CNN famously aired the uncensored version of the word “s---hole” 195 times in one day, and has devoted countless hours of coverage to porn star Stormy Daniels and her attorney – often using graphic terms to describe sexual encounters. But the word “mob” apparently crosses a line for Jeff Zucker’s network.
On Tuesday, Lemon – who once held up a sign featuring the N-word on his program – declared that harassing elected officials in public settings such as restaurants is not “mob behavior” during a heated discussion on the topic.
“Is it mob behavior? No, it’s not mob behavior. It’s people who are upset and they’re angry with the way the country is going,” Lemon said before explaining that the Constitution allows Americans to protest “wherever you want.”
Lemon said that calling people “mobs because they are exercising their constitutional right is just beyond the pale.”
Daily Beast columnist Matt Lewis, who was a guest on the show, tried to say that Lemon would call the same actions a mob if conservatives were doing it, but the CNN show quickly cut to a commercial.

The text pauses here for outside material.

Output of a DFT surrogate (not calculations)

According to ML-HSE06 hybrid DFT, C5H5BaF4GaNO in No. 57 has a predicted E_gap of 4.59 eV. At the ML-HSE06 hybrid DFT level, K6CdTe4 in No. 186 shows a predicted E_gap of 2.47 eV. At the ML-r2SCAN meta-GGA level, crystalline AgMo in contact with a-ZrO2, interfacial oxygen 2 nm⁻² (remark: a learned potential made the glass) shows an ideal work of separation with unrelaxed surfaces of 2.17 J m⁻². According to ML-r2SCAN+rVV10 with HSE06 band edges, monoclinic HfS3(001)/cubic CdTe(100) has a valence band offset Ev(HfS3) − Ev(CdTe) of -1.56 eV.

“Mob” is defined as “a disorderly or riotous crowd of people,” according to Dictionary.com.
Earlier in the day, Baldwin also took exception to the use of the term “mob” when discussing Sen. Ted Cruz, R-Texas, and his wife, Heidi, being pestered out of a restaurant by angry protesters. Lewis was also a guest on Baldwin’s show and called the protestors who harassed Cruz a mob.
“Oh, you’re not going to use the mob word here,” Baldwin said before Lewis fired back, “It is totally a mob.”
“Stop, stop. A mob is what we saw in Charlottesville, Virginia two Augusts ago,” Baldwin declared.
Guest Mary Katharine Ham chimed in, “If it were tea partiers, we’d call it a mob.”
Baldwin then decided to “move past the m-word.”
“I do feel like that is part of the weaponization of what’s happening now on the right,” she said.
In addition to Cruz, White House Press Secretary Sarah Sanders and Homeland Security Secretary Kirstjen Nielsen have also been forced out of restaurants because of their politics and Rep. Maxine Waters, D-Calif., has encouraged such behavior.
“If you see anybody from that Cabinet in a restaurant, in a department store, at a gasoline station, you get out and you create a crowd and you push back on them and you tell them they’re not welcome anymore, anywhere,” Waters once told a crowd of supporters.